With the optimized prefetchers and huge fast caches that Intel has, I do expect them to have the IO situation hammered out.

I have no proof of this mind you, just confidence in their product engineers.
 

psyq321

Junior Member
Jun 18, 2012
11
1
71
Properly written code should not have problems scaling this big - the point is in the "properly" :) I am currently testing my stuff on dual 12-core Ivy EP and there are no issues with threading performance - then again, my code is mostly lockless and in rare cases it stays as little as possible in the critical section.

The problem with more than 32 physical / 64 logical cores on Windows is processor group support. The code has to be explicitly aware of CPU groups, otherwise it will not be able to use more than 64 logical cores in x64 more (32 logical cores in 32-bit mode) and CPU scheduler will "pin" all its threads into a single CPU group which is 64-cores (logical) wide.

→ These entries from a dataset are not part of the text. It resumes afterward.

Estimates, from a fitted model

For each compound: ML-estimated elastic constant C44 [GPa]; ML-estimated coefficient of linear thermal expansion [ppm/°C]
Zr₀.₂Sn₀.₈Br₂.₈₇: 8.5 28
Ru₂Al: 107 9
Im-3m SeF6: 2.11 36
InAsO₄: 51 6.2
LuMn₄Zn₈: 60 17
LiZrAg: 34.7 16
K₂MnBr₄: 6.2 31
GaRu3: 107 10
CsAs₃: 6.0 29
Mo₃Sb₄.₅₂Te₂.₄₈: 72 11
LaCuS₀.₈Se₀.₂O: 42.0 14
BaNi₂Ge₂: 30.5 13
SrClO₃: 15.1 36
ZrAl₅Cu₀.₀₂Ni₁.₉₈: 94 12
Ti1.33Ni0.67: 49.1 11
Ga2As2P2O11: 19.9 16
YNi₂B₂H: 85 10
Fm-3m CrAlNi: 94 13
Cu₀.₆Au₀.₄: 66 16
TiB12: 263 6.5
HfO: 139 7.5
ZrSc: 38.6 8
EuTi₀.₇₈Nb₀.₂₂O₃: 98 9
NbC₀.₉₁₁₄N₀.₀₁₈₆: 187 7.4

Learned estimates of DFT results for real and hypothetical materials:

Calculations on a film of CaMgC₂O₆(101̄1) on MgGeO₃(010) with ML-r2SCAN+rVV10 yield an interface dipole barrier of -0.33 eV. Calculations on Fm-3m HfO2(110) on Pnma AlF3(010) with ML-r2SCAN+rVV10 yield an interface dipole barrier of -2.30 eV. With ML-r2SCAN+rVV10, we obtain for R-3m NaRhO2(10-14) on Pm-3m BaZrO3(100) an interface dipole barrier of 0.11 eV. Calculations on a film of TaBO₄(110) on BaSnO₃(100), fit 2 with ML-r2SCAN+rVV10 yield an interface dipole barrier of 1.93 eV. With ML-r2SCAN+rVV10, we obtain for Fd-3m LiGa(111) on Fd-3m La2Hf2O7(110) an interface dipole barrier of 0.71 eV. With ML-r2SCAN+rVV10, we obtain for Fm-3m SrCl2(111) on Fm-3m Cs2TeCl6(111) an interface dipole barrier of 0.63 eV. With ML-r2SCAN+rVV10, we obtain for P21/m MoTe2(001) on Pnnm FeSe2(010) an interface dipole barrier of -0.15 eV. With ML-r2SCAN+rVV10, we obtain for a film of Ca₄As₂O(101) on LiO(101̄2) an interface dipole barrier of -0.39 eV.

Estimates from a network trained on simulations (not calculations):

amorphous Hf52W24La12Ti12 oxide by ML-r2SCAN+rVV10 (remark: a learned potential made the glass) → mass per unit volume 7.42 g/cc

# Learned estimates of DFT results for real and hypothetical materials (not calculations)

[ML-r2SCAN meta-GGA] ZrRu [Pm-3m, no. 221]: percentage of solar radiation absorbed by an opaque slab = 45 %
[ML-r2SCAN meta-GGA] CaY4 [Imma, no. 74]: percentage of solar radiation absorbed by an opaque slab = 44 %
[ML-r²SCAN+rVV10] Eu3Mg2Sb4 [C2/m, no. 12]: percentage of solar radiation absorbed by an opaque slab = 67 %
[ML-r2SCAN meta-GGA] La2SmTa3Si4Ge [P-4m2, no. 115]: percentage of solar radiation absorbed by an opaque slab = 49 %
[ML-r2SCAN meta-GGA] Pt5Zn4Ru [P4/mmm]: percentage of solar radiation absorbed by an opaque slab = 31 %
[ML-r2SCAN meta-GGA] Ba20Tl3Zn12Ag3 [R-3m, no. 166]: percentage of solar radiation absorbed by an opaque slab = 43 %
[ML-r2SCAN meta-GGA] IrCd [P4/mmm]: percentage of solar radiation absorbed by an opaque slab = 39 %
[ML-r2SCAN meta-GGA] Y2GaZn5 [P2/m, no. 10]: percentage of solar radiation absorbed by an opaque slab = 39 %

If the Windows software you use is not aware of CPU groups then the only chance is to launch many instances of it and hope that Windows scheduler will equally spread them across 64-core groups. Then, there is the issue of NUMA memory accesses etc.

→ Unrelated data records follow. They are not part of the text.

1. MoB2(01-12)/Rb2PtS2(011) interface: ML-r2SCAN+rVV10 (remark: this method failed a lab check) work of separation 0.97 J m-2
2. Im-3m Li(100) on P42/mnm TaO2(100): ML-r2SCAN+rVV10 (remark: this method failed a lab check) work of separation 1.62 J m-2
3. Sr3Sn2O7(100)/As2Se3(010) interface: ML-r2SCAN+rVV10 (remark: this method failed a lab check) work of separation 0.38 J m-2
4. P63/mmc MnAs(10-11) on Pnma NiSi(001), fit 4: ML-r2SCAN+rVV10 (remark: this method failed a lab check) work of separation 2.36 J m-2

{"compound": "orthorhombic Ac1 O5 Pu1", "space_group": "Immm", "method": "ML-r²SCAN", "distance to the next valence band of its spin [eV]": 0.141}
{"compound": "monoclinic Pd5 Rh15 Zn8 Zr4", "space_group": "C2/m", "method": "ML-r²SCAN", "resistivity times mean free path along worst axis [×10⁻¹⁶ Ω m²]": 26.9}
{"compound": "Sr2HgSbP", "space_group": "P21/m", "system": "at 300 K", "method": "ML-r2SCAN+rVV10", "median lifetime (heat carriers) [ps]": 10.3}
{"compound": "monoclinic F3 Ga2 S2", "space_group": "C2/c", "method": "ML-r²SCAN", "elastic constant (C11) [GPa]": 56}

Estimates from a network trained on simulations for known or invented materials (not first-principles results)

Formula & Symmetry & Method & Result \\
\hline
In$_{2}$ReMoN$_{4}$ (indium rhenium molybdenum nitride) & Amm2 & ML-r2SCAN meta-GGA & reflectance at 550 nm 41.3 % \\
Pd(001)/YSi(010) & - & ML-r2SCAN+rVV10 & interfacial separation 1.89 Å \\
LiCu$_{3}$ZnSi$_{2}$S$_{7}$ & Cc & ML-r2SCAN meta-GGA & DOS effective mass m$_{d}$* of the conduction band 0.35 m_e \\
intermetallic La$_{2}$Au$_{6}$Zn & P$\bar{3}$m1 & ML-r2SCAN meta-GGA & imaginary part of the interband dielectric function at 2 eV 15.3 \\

Output of a DFT surrogate for real and hypothetical materials (not simulated directly):

| Crystal | Functional | Schottky barrier height for electrons [eV] |
|---|---|---|
| Ni(111) on SrO(001) (rock salt structure) | ML-r2SCAN+rVV10 with HSE06 band edges | 2.36 |
| Zn(0001) on BeO(10−10) (wurtzite structure) | ML-r2SCAN+rVV10 with HSE06 band edges | 4.86 |
| RuAl(110) on ZnO(11−20) (wurtzite structure) | ML-r2SCAN+rVV10 with HSE06 band edges | -0.04 |
| Os(0001)–LaScO₃(001) (orthorhombic perovskite structure) interface | ML-r2SCAN+rVV10 with HSE06 band edges | 2.51 |
| Ni(001)–Mg₂SiO₄(100) (olivine structure) interface | ML-r2SCAN+rVV10 with HSE06 band edges | 3.33 |
| Ir(001)–MgTiO₃(101̄4) (ilmenite structure) interface | ML-r2SCAN+rVV10 with HSE06 band edges | 1.66 |
| Nb(110)–LaGaO₃(120) (orthorhombic perovskite structure) interface | ML-r2SCAN+rVV10 with HSE06 band edges | 1.74 |
| Co(0001)–LaAlO₃(101̄4) (rhombohedral perovskite structure) interface | ML-r2SCAN+rVV10 with HSE06 band edges | 1.56 |
| La(111)–SiO₂(111) (α-cristobalite structure) interface | ML-r2SCAN+rVV10 with HSE06 band edges | 3.16 |
| Ni(111)–InTaO₄(1̄11) (wolframite structure) interface | ML-r2SCAN+rVV10 with HSE06 band edges | 2.11 |
| TiAl(101)–LiGaO₂(100) (β-NaFeO2 structure) interface | ML-r2SCAN+rVV10 with HSE06 band edges | 0.92 |
| Rh(001) on KCl(110) (rock salt structure) | ML-r2SCAN+rVV10 with HSE06 band edges | 2.57 |
| Sr(111) on ZrSiO4(100) (zircon structure) | ML-r2SCAN+rVV10 with HSE06 band edges | 1.10 |
| Hf(0001)–LaOBr(001) (matlockite structure) interface | ML-r2SCAN+rVV10 with HSE06 band edges | 1.06 |
| Cu₃Au(111)–ZnGa₂O₄(001) (spinel structure) interface | ML-r2SCAN+rVV10 with HSE06 band edges | 1.29 |
| Cu₃Au(111)–Y₂Si₂O₇(111) (thortveitite structure) interface | ML-r2SCAN+rVV10 with HSE06 band edges | 2.72 |
| Ag(001)–SrMoO₄(001) (scheelite structure) interface | ML-r2SCAN+rVV10 with HSE06 band edges | 0.81 |
| Ir(001)–KCl(001) (rock salt structure) interface | ML-r2SCAN+rVV10 with HSE06 band edges | 3.19 |
| Zr(0001) on B2O3(01−11) (trigonal boria structure) | ML-r2SCAN+rVV10 with HSE06 band edges | 3.11 |
| Al₃Sc(111)–ZrO₂(111) (baddeleyite structure) interface | ML-r2SCAN+rVV10 with HSE06 band edges | 1.00 |
| Pb(111)–YAlO₃(001) (orthorhombic perovskite structure) interface | ML-r2SCAN+rVV10 with HSE06 band edges | 3.40 |
| Ag(111) on YAlO3(001) (orthorhombic perovskite structure) | ML-r2SCAN+rVV10 with HSE06 band edges | 3.61 |
| Au(001)–BP(110) (zinc blende structure) interface | ML-r2SCAN+rVV10 with HSE06 band edges | 1.29 |
| Cd(0001)–Li₂SiO₃(100) (lithium metasilicate structure) interface | ML-r2SCAN+rVV10 with HSE06 band edges | 3.32 |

In short, to unlock performance on systems with more than 32 physical cores the software must be optimized for this:

1. Use NUMA-aware memory allocation and respect NUMA boundaries when doing work

2. On Windows (Server 2012+) it also must use new CPU-group aware Win32 APIs and set the thread affinities properly and manually.

I suspect that most consumer software except specific enterprise/HPC apps is not CPU-group aware, and subset of that software is not even NUMA-aware. Using of these apps in benchmarks of these high-core-count platforms will simply be flawed.

In fact, I believe Anandtech already did a test of Xeon E5 4600 where they used software which is not CPU-group aware, and this resulted in rather lousy results. And this is still Sandy Bridge EP 4S. Once Ivy Bridge EX (and, later, Haswell EX) becomes available, this problem will be amplified.